Issue #2


I found it a lot easier to write the first issue of this newsletter than I have writing this second one. This one, the one I'm sending out, is probably my third attempt. I was struggling to find the right subject, the right tone, the right voice. You want something to be just perfect, but when you do you end up with nothing at all. The same thing happens in my photography. You search trying to find that perfect image in front of your camera and it just never appears there. I think I saw a video one time of Martin Parr where he said you have to shoot a lot of crap in order to ever find anything good and I've been thinking a lot about that since then. The fact that you are going to fail more than you succeed is a hard lesson to learn for me. Failure is something I take personally even though I know that I shouldn't. I tell myself I'm not perfect and I never will be. There is much as much beauty in our faults as there is in our strengths. There is as much to learn from what we get wrong as what we get right. I tell myself those things, but I'm only human and I fight against it all the time. 

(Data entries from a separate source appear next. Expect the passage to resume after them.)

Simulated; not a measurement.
{"formula": "Na2CuMnI6", "space_group": "R3", "property": "magnetic ground state among collinear orders", "method": {"name": "r²SCAN+U+rVV10 (U = 1.7 eV on Mn)", "program": "dft", "known_error": "On oxides and halides with a U in our tests, it told rightly whether a magnet has a net moment or is an antiferromagnet in 158 of 184, missed measured ordered moments by 0.3 μB on average, and gave an order to 10 of 11 that really have none. Its competing phases and elements may have used any of our builds. Put on one zero, their energies agreed within 0.13 meV per atom in nine of ten, but about one magnetic run in fifty ended in another state."}, "notes": ["The moments are spins alone, and a site's is that within a sphere whose radius is about 0.4 of its atom's shortest bond.", "A label such as I1 counts that element's sites, in the structure's order.", "The values with spin–orbit coupling rest on a further run, with no atom moved and the spins started along c. All the others leave it out.", "The polarisation is averaged over about 0.1 eV.", "r²SCAN binds monovalent Cu in halides too weakly against divalent Cu and the metal, by 0.3 to 0.5 eV for each Cu atom in our tests against measurement. So it makes the real CuCl, CuBr and CuI unstable, and halides with less Cu too stable."], "caution": "Some of these results are doubtful; see the notes after them.", "structure": {"cell": {"a": 7.529, "c": 21.032}, "sites": [["Na", "3a", 0, 0, 0], ["Na", "3a", 0, 0, 0.482], ["Cu", "3a", 0, 0, 0.2142], ["Mn", "3a", 0, 0, 0.7974], ["I", "9b", 0.0168, 0.3731, 0.5561], ["I", "9b", 0.0423, 0.7, 0.3921]], "relaxed_in": "r²SCAN+U+rVV10 (U = 1.7 eV on Mn)", "starting_structure": "a calculated one from the Alexandria database"}, "values": {"magnetic_order": "ferromagnetic", "kind_of_order_is_decided_in_this_method": true, "net_moment_μB_per_formula_unit": 4.0, "magnetisation_T": 0.14, "site_moments_μB": {"Cu": -0.21, "Mn": 4.45, "I1": -0.05, "I2": -0.05}, "spin_polarisation_at_fermi_level_percent": 99, "whole_band_gap_of_the_insulating_spin_eV": 3.36, "with_spin_orbit": {"sizes_of_spin_moments_μB": {"Cu": 0.16, "Mn": 4.47}, "net_spin_moment_μB_per_formula_unit": 4.18}, "without_it_on_the_same_k_points": {"sizes_of_spin_moments_μB": {"Cu": 0.21, "Mn": 4.45}, "net_spin_moment_μB_per_formula_unit": 4.0}, "list_of_orders": [{"order": "parallel spins", "energy_meV_per_magnetic_atom": 0}, {"order": "spins opposed in none of the Mn–Mn pairs at 7.53 Å and all at 8.25 Å", "energy_meV_per_magnetic_atom": 6.6}, {"order": "spins opposed in 2/3 of the Mn–Mn pairs at 7.53 Å and 1/3 at 8.25 Å", "energy_meV_per_magnetic_atom": 38}, {"order": "spins opposed in 2/3 of the Mn–Mn pairs at 7.53 Å and 2/3 at 8.25 Å", "energy_meV_per_magnetic_atom": 39}]}, "ground_state": {"method": "r²SCAN+U+rVV10", "program": "dft", "energy_above_hull_meV_per_atom": 102}, "notes_on_the_results": {"notes": ["By their coarse meshes of k-points, the list's energies can be several meV off.", "This is the lowest state found from 12 collinear starts. The list's distances and energies, per Mn, are from rougher runs with fewer k-points, on the structure relaxed from parallel spins. With the full k-points, and relaxed only where that promised a gain, the best other state lies 5.2 meV per Mn higher.", "The Mn ions lie on a symmetry axis and, by a rough count from the net moment, may have their d level partly filled. Uniform strains that split it led to no clearly lower state, but no run started from a Jahn–Teller distortion that alternates from ion to ion. So r²SCAN+U+rVV10 could have missed a gap that needs such a distortion, or an order of the orbitals or charges.", "The electrons with a U may settle in several states, and this is the lowest that a search found in this cell.", "It is a half-metal, with its gap in the minority spin.", "The crystal comes out as a metal with its U, which suits insulators: a U favours moments, and an order of charges or orbitals that would open a gap can be missed.", "Spin–orbit coupling takes the ground state's density of states at the Fermi level from 0.54 to 0.66 per eV per atom."]}}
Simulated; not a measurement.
{"formula": "Sc11Rh4In9", "space_group": "Cmmm", "property": "relaxed structure and formation energy", "method": {"name": "r²SCAN", "program": "dft", "known_error": "On alloys and other crystals with few anions or none in our tests, it missed measured formation enthalpies by 0.05 eV per atom and volumes by 1.5% on average. Its competing phases and elements may have used any of our builds. Put on one zero, their energies agreed within 0.13 meV per atom in nine of ten, but about one magnetic run in fifty ended in another state."}, "notes": ["A learned potential took the relaxation's first steps, and DFT finished it. No distortion of lower symmetry was looked for, except any that an order of spins or orbitals brings, so the crystal may be unstable against one.", "The hull is built from a list of measured and predicted phases of these elements, in the same method. Most of those were relaxed by a learned potential and then loosely by DFT, which in a few left the potential's cell as it was.", "In our tests the cohesive energies of 22 transition metals missed by 0.4 eV per atom on average, and a compound carries its elements' errors in proportion.", "The states at the Fermi level are averaged over about 0.1 eV.", "A label such as Sc1 counts that element's sites, in the structure's order.", "The formation energy is relative to hcp Sc (ferromagnetic in r²SCAN, unlike the real metal; the moments lower that metal by about 40 meV per Sc atom), fcc Rh and tetragonal In.", "Our list of phases has no other structure of this formula, so none was compared."], "caution": "Some of these results are doubtful; see the notes after them.", "values": {"formation_energy_eV_per_atom": -0.753, "energy_above_hull_meV_per_atom": 0, "cohesive_energy_eV_per_atom": 4.41, "band_gap_eV": 0.0, "states_at_fermi_level_per_eV_per_atom": 0.44, "unenhanced_sommerfeld_coefficient_mJ_per_K2_per_mol_of_atoms": 1.04, "density_g_per_cm3": 6.5, "volume_Å3_per_atom": 20.65, "magnetic_order": "ferromagnetic", "kind_of_order_is_decided_in_this_method": false, "net_moment_μB_per_formula_unit": 0.9, "dimensions_of_bonding": 3, "is_polar": false, "nearest_neighbours_Å": {"Sc–Rh": 2.62, "Rh–In": 2.9, "Sc–In": 3.01}, "neighbours": {"Sc1": "8 In at 3.05 Å and 4 Sc (2 at 3.32 and 2 at 3.36 Å) [cuboctahedron]", "Sc2 and Sc4": "4 Rh at 2.77 Å, 6 In at 3.13 to 3.26 Å and 2 Sc at 3.36 Å", "Sc3": "8 In (4 at 3.12 and 4 at 3.21 Å) and 5 Sc (1 at 3.32, 2 at 3.36 and 2 at 3.46 Å)", "Sc5": "2 Rh at 2.62 Å (80° apart), 6 In (2 at 3.01, 2 at 3.04 and 2 at 3.22 Å) and 4 Sc (2 at 3.36, 1 at 3.38 and 1 at 3.46 Å)", "Rh": "6 Sc (2 at 2.62 and 4 at 2.77 Å) and 3 In (1 at 2.90, 1 at 2.94 and 1 at 3.03 Å)", "In1": "4 Rh at 3.03 Å, 8 Sc (4 at 3.13 and 4 at 3.15 Å) and 2 In at 3.36 Å", "In2": "1 Rh at 2.94 Å, 3 In (1 at 2.99 and 2 at 3.36 Å) and 8 Sc at 3.04 to 3.26 Å [distorted anticuboctahedron]", "In3": "1 Rh at 2.90 Å, 8 Sc at 3.01 to 3.24 Å and 3 In (1 at 3.02 and 2 at 3.36 Å) [distorted anticuboctahedron]"}, "shortest_distances_of_other_pairs_Å": {"Rh–Rh": 3.36}, "lowest_mixture_of_other_formulas": [{"formula": "Sc5Rh2In4", "space_group": "Pbam", "share_of_atoms": 0.917, "formation_energy_eV_per_atom": -0.769, "structure_is_from": "the Materials Project"}, {"formula": "ScIn", "space_group": "P4/mmm", "share_of_atoms": 0.083, "formation_energy_eV_per_atom": -0.556, "structure_is_from": "the Materials Project"}], "energy_above_that_mixture_meV_per_atom": -2}, "structure": {"cell": {"a": 14.037, "b": 21.009, "c": 3.361}, "sites": [["Sc", "2a", 0, 0, 0], ["Sc", "4g", 0.3118, 0, 0], ["Sc", "4i", 0, 0.1578, 0], ["Sc", "4i", 0, 0.3732, 0], ["Sc", "8p", 0.2461, 0.1697, 0], ["Rh", "8q", 0.1523, 0.3977, 0.5], ["In", "2c", 0.5, 0, 0.5], ["In", "8q", 0.1064, 0.2611, 0.5], ["In", "8q", 0.146, 0.0718, 0.5]], "relaxed_in": "r²SCAN", "before_relaxation": {"source": "a calculated one from the Alexandria database", "space_group": "Cmmm", "cell": {"a": 14.028, "b": 20.941, "c": 3.423}, "sites": [["Sc", "2a", 0, 0, 0], ["Sc", "4g", 0.311, 0, 0], ["Sc", "4i", 0, 0.1582, 0], ["Sc", "4i", 0, 0.3725, 0], ["Sc", "8p", 0.2473, 0.1695, 0], ["Rh", "8q", 0.1515, 0.3982, 0.5], ["In", "2c", 0.5, 0, 0.5], ["In", "8q", 0.1071, 0.2598, 0.5], ["In", "8q", 0.1448, 0.0725, 0.5]]}}, "notes_on_the_results": {"notes": ["The relaxed crystal is itself among the listed phases, one from Alexandria.", "The magnetic order is undecided, since the lowest states are too close to rank with confidence. DFT often gives a metal weak moments that the real one lacks, so this one's may not be real."]}, "run_times": {"relaxation_and_ground_state": ["The learned potential PET-MAD, first guess at the structure, which DFT may not use (24 atoms): 20 s on 4 vCPUs (AMD EPYC).", "r²SCAN single point, 2 runs (24 atoms): 31 s (64 k-points, light settings) and 69 s (24 k-points, spin-polarised) on 4 vCPUs (Intel Xeon).", "r²SCAN single point, 14 runs (spin-polarised): from 21 s (24 atoms, 64 k-points, light settings) to 8.1 min (96 atoms, 16 k-points, light settings) on 16 vCPUs, summing to 24 min.", "r²SCAN relaxation, 4 runs (spin-polarised, 4 steps): from 35 s (24 atoms, 99 k-points) to 3.1 min (48 atoms, 96 k-points) on 16 vCPUs, summing to 8.2 min.", "r²SCAN single point, 5 runs (spin-polarised, light settings): from 2.3 min (48 atoms, 40 k-points) to 21 min (96 atoms, 16 k-points) on 16 vCPUs, summing to 37 min.", "r²SCAN single point with band energies (24 atoms, 192 k-points, bands at 104 k-points, spin-polarised): 2.7 min on 16 vCPUs (Intel Xeon).", "Together these used 19 vCPU-hours."]}}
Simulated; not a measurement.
{"formula": "Ti8AuSn2", "space_group": "C2/m", "property": "relaxed structure and formation energy", "method": {"name": "r²SCAN", "program": "dft", "known_error": "On alloys and other crystals with few anions or none in our tests, it missed measured formation enthalpies by 0.05 eV per atom and volumes by 1.5% on average. Its competing phases and elements may have used any of our builds. Put on one zero, their energies agreed within 0.13 meV per atom in nine of ten, but about one magnetic run in fifty ended in another state."}, "notes": ["A learned potential took the relaxation's first steps, and DFT finished it. No distortion of lower symmetry was looked for, except any that an order of spins or orbitals brings, so the crystal may be unstable against one.", "The values with spin–orbit coupling rest on a further run, with no atom moved and the spins started along c. All the others leave it out.", "The hull is built from a list of measured and predicted phases of these elements, in the same method. Most of those were relaxed by a learned potential and then loosely by DFT, which in a few left the potential's cell as it was.", "In our tests the cohesive energies of 22 transition metals missed by 0.4 eV per atom on average, and a compound carries its elements' errors in proportion.", "The states at the Fermi level are averaged over about 0.1 eV.", "A label such as Ti1 counts that element's sites, in the structure's order.", "The formation energy is relative to ω-Ti (lower in r²SCAN than its usual form), fcc Au and grey Sn.", "Our list of phases has no other structure of this formula, so none was compared.", "r²SCAN puts grey tin, the reference for Sn, about 0.1 eV per atom too far below white tin, the metal (against the real difference in Mehl et al., arXiv:2010.07168). So a metal's formation energy can be about 0.1 eV too high for each Sn atom, as our fit to measured intermetallics also finds, with a wide scatter. That changes its energy above the hull only where elemental Sn is a competing phase.", "r²SCAN can give a metal moments that are too large, or that the real one lacks, and can choose the wrong order."], "values": {"formation_energy_eV_per_atom": -0.303, "energy_above_hull_meV_per_atom": 66, "cohesive_energy_eV_per_atom": 4.61, "band_gap_eV": 0.0, "states_at_fermi_level_per_eV_per_atom": 0.7, "unenhanced_sommerfeld_coefficient_mJ_per_K2_per_mol_of_atoms": 1.64, "density_g_per_cm3": 6.88, "volume_Å3_per_atom": 17.93, "magnetic_order": "antiferromagnetic", "kind_of_order_is_decided_in_this_method": true, "net_moment_μB_per_formula_unit": 0.0, "formation_energy_with_spin_orbit_eV_per_atom": -0.312, "band_gap_with_spin_orbit_eV": 0.0, "states_at_fermi_level_with_spin_orbit_per_eV_per_atom": 0.7, "dimensions_of_bonding": 3, "is_polar": false, "nearest_neighbours_Å": {"Ti–Au": 2.73, "Ti–Ti": 2.73, "Ti–Sn": 2.86}, "neighbours": {"Ti1": "10 Ti (5 at 2.73 to 2.87 and 5 at 3.27 to 3.49 Å), 2 Au at 2.83 and 3.22 Å and 2 Sn at 2.86 Å", "Ti2": "8 Ti at 2.73 to 3.29 Å, 1 Au at 2.73 Å and 3 Sn (1 at 2.87 and 2 at 2.88 Å)", "Ti3": "10 Ti at 2.78 to 3.49 Å and 4 Sn (1 at 2.90, 2 at 3.11 and 1 at 3.13 Å)", "Ti4": "9 Ti at 2.80 to 3.31 Å, 2 Au at 2.86 Å and 3 Sn (1 at 3.05, 1 at 3.07 and 1 at 3.21 Å)", "Au": "10 Ti (8 at 2.73 to 2.86 and 2 at 3.22 Å)", "Sn": "12 Ti at 2.86 to 3.21 Å"}, "shortest_distances_of_other_pairs_Å": {"Au–Sn": 3.47}, "lowest_mixture_of_other_formulas": [{"formula": "Ti3Au", "space_group": "Pm-3n", "share_of_atoms": 0.364, "formation_energy_eV_per_atom": -0.387, "structure_is_from": "the Materials Project"}, {"formula": "Ti3Sn", "space_group": "Pm-3n", "share_of_atoms": 0.364, "formation_energy_eV_per_atom": -0.344, "structure_is_by_analogy": true}, {"formula": "Ti2Sn", "space_group": "P6_3/mmc", "share_of_atoms": 0.273, "formation_energy_eV_per_atom": -0.382, "structure_is_from": "the Materials Project"}], "energy_above_that_mixture_meV_per_atom": 66}, "structure": {"cell": {"a": 15.693, "b": 4.658, "c": 5.402, "beta": 92.14}, "sites": [["Ti", "4i", 0.0864, 0, 0.5494], ["Ti", "4i", 0.1707, 0, 0.1167], ["Ti", "4i", 0.2669, 0, 0.6599], ["Ti", "4i", 0.4544, 0, 0.7191], ["Au", "2a", 0, 0, 0], ["Sn", "4i", 0.3525, 0, 0.1936]], "relaxed_in": "r²SCAN", "before_relaxation": {"source": "a calculated one from the Alexandria database", "space_group": "C2/m", "cell": {"a": 15.579, "b": 4.761, "c": 5.296, "beta": 94.12}, "sites": [["Ti", "4i", 0.0832, 0, 0.5546], ["Ti", "4i", 0.1709, 0, 0.1223], ["Ti", "4i", 0.262, 0, 0.6475], ["Ti", "4i", 0.4529, 0, 0.7196], ["Au", "2a", 0, 0, 0], ["Sn", "4i", 0.3532, 0, 0.1911]]}}, "run_times": {"relaxation_and_ground_state": ["The learned potential PET-MAD, first guess at the structure, which DFT may not use (11 atoms): 16 s on 4 vCPUs (AMD EPYC).", "r²SCAN single point (11 atoms, 60 k-points, spin-polarised): 53 s on 4 vCPUs (AMD EPYC).", "r²SCAN single point, 2 runs (11 atoms, 192 k-points, spin-polarised, light settings): 28 to 38 s each on 16 vCPUs (AMD EPYC).", "r²SCAN relaxation, 2 runs (11 atoms, 192 k-points, spin-polarised): 42 s (8 steps) and 44 s (7 steps) on 16 vCPUs (AMD EPYC).", "r²SCAN single point (11 atoms, 192 k-points, light settings): 13 s on 4 vCPUs (AMD EPYC).", "r²SCAN single point, 57 runs (spin-polarised): from 9 s (11 atoms, 192 k-points, light settings) to 49 s (22 atoms, 96 k-points, light settings) on 16 vCPUs, summing to 24 min.", "r²SCAN single point with band energies (11 atoms, 480 k-points, bands at 314 k-points, spin-polarised): 71 s on 16 vCPUs (AMD EPYC).", "r²SCAN single point with density of states (11 atoms, 100 k-points, 800-point k-mesh for the density of states, spin-polarised): 28 s on 16 vCPUs (AMD EPYC).", "r²SCAN+SOC single point with density of states (11 atoms, 100 k-points, 800-point k-mesh for the density of states): 1.9 min on 16 vCPUs (AMD EPYC).", "Together these used 8.1 vCPU-hours."]}}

Henri Cartier Bresson said that your first 10,000 images are you worst and I don't have 10,000 images in my personal library. I have a lot of bad images to go. I have a lot of mistakes that I'm still allowed to make. And giving yourself permission to fail, to not be perfect, to screw it all up from time to time is an incredibly freeing experience. And, from that, sometimes what you find is something you never knew you were looking for or that you were capable of.